Exercise goal:
Answer these questions from the passage below, numbering your answers to match.
1. Which services do opponents of Proposition C claim the mayor will be able to outsource?
2. According to the U-T, how long had the investigation been going on?
3. According to the source cited by voiceofsandiego.org, who would the city have to hire under the pending agreement?

Passage provided:
⟨

However, now that it appears the blue-collar union is going to make a big expenditure in opposition to it, we may actually have a race. And it’s all because of this public safety argument. By being able to claim the mayor or future mayors will have the legal ability to outsource police and fire services, the opponents have seized on an argument that they think works. How crazy is it that the lack of one sentence clearly put into Proposition C that expressly exempted police and fire from outsourcing may have been all that was needed to ensure this thing’s easy passage.

Perhaps proponents for the measure will stop running away from the public-safety argument and embrace the fact that maybe police and fire shouldn’t be exempted from the threat of outsourcing. Denying that it could happen isn’t getting them anywhere.

  • If the watchdog doesn’t report it, does that mean it didn’t happen?

Here was the U-T on Wednesday:

San Diego City Council members considered a possible settlement with the Securities and Exchange Commission behind closed doors yesterday, then were as tight-lipped as they have ever been about the nearly three-year investigation.

Here was the voiceofsandiego.org:

A source close to the city of San Diego’s negotiations with the Securities and Exchange Commission said the City Council agreed to settle with the federal regulators Tuesday that would not include fines for the embattled municipality.

The agreement, pending approval by the SEC board, would require the city to hire – at its own expense – an expert to supervise the city’s bookkeeping practices for three years, the source said. The city would also not be fined under the terms of the pending agreement, according to the source.

Seems like the U-T might want to follow up on something like that.

  • Speaking of San Diego’s Old Grey Momma, I’ve been meaning to talk about this for nearly a week now.

⟩

Source material:
⟨

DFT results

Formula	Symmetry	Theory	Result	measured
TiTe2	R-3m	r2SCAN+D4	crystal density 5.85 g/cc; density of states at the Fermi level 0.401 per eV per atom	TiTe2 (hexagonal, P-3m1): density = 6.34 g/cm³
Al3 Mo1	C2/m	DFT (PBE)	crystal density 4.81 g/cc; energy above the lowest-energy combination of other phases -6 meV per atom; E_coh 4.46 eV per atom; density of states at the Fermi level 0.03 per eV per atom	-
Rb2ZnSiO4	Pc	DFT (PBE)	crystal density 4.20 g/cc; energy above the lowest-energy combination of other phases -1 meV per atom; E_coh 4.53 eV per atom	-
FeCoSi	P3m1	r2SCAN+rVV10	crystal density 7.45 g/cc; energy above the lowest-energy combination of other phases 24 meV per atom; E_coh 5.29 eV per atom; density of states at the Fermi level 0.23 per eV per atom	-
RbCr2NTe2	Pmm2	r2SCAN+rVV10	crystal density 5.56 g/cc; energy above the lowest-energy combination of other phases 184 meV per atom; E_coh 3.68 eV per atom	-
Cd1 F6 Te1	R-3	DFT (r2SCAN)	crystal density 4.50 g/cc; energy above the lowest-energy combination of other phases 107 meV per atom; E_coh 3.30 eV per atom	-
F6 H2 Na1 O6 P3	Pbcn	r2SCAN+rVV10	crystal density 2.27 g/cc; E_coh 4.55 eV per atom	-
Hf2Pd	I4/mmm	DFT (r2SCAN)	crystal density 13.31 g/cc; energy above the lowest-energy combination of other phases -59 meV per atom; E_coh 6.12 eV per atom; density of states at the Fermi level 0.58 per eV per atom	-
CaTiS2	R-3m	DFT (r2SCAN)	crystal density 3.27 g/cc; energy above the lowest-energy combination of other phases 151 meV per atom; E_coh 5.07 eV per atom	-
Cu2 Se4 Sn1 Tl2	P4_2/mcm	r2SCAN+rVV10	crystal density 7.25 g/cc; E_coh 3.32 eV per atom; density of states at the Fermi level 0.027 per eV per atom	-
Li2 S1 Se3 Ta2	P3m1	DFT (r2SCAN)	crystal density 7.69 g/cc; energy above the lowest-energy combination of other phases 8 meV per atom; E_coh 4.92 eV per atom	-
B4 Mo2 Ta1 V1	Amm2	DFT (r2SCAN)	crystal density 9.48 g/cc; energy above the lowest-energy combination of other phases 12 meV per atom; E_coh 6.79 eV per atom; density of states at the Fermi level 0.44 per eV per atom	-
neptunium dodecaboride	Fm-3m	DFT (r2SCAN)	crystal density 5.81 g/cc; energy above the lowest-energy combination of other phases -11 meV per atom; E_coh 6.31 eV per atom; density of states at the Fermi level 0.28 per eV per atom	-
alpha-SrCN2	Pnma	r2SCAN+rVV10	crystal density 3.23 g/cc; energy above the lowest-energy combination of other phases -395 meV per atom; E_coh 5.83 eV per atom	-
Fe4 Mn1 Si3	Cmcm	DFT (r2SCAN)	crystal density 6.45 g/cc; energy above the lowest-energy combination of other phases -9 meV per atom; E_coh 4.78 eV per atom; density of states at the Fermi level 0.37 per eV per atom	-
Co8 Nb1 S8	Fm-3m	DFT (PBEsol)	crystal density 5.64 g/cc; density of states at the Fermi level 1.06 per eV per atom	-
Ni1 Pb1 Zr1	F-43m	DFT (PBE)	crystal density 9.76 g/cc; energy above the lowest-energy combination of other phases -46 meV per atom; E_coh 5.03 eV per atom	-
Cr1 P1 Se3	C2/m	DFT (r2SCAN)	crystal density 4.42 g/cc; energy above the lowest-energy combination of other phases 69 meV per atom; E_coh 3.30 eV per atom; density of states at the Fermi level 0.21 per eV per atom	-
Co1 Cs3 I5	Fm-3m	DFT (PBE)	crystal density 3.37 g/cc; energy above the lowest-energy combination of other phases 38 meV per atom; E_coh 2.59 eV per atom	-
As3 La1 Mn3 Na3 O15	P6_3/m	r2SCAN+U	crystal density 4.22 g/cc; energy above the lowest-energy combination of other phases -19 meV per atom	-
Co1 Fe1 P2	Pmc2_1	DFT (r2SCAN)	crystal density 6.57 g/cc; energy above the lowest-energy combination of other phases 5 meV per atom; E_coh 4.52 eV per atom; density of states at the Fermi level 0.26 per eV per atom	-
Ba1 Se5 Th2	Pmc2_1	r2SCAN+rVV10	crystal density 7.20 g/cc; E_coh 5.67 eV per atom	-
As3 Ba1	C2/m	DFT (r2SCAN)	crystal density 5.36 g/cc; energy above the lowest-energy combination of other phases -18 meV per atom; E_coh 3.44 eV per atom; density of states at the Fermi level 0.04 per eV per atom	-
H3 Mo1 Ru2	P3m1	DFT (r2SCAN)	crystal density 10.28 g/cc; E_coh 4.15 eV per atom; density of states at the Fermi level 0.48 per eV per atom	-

⟩

Response for this exercise:
1. Police and fire services.
2. Nearly three years.
3. An expert to supervise the city's bookkeeping practices for three years.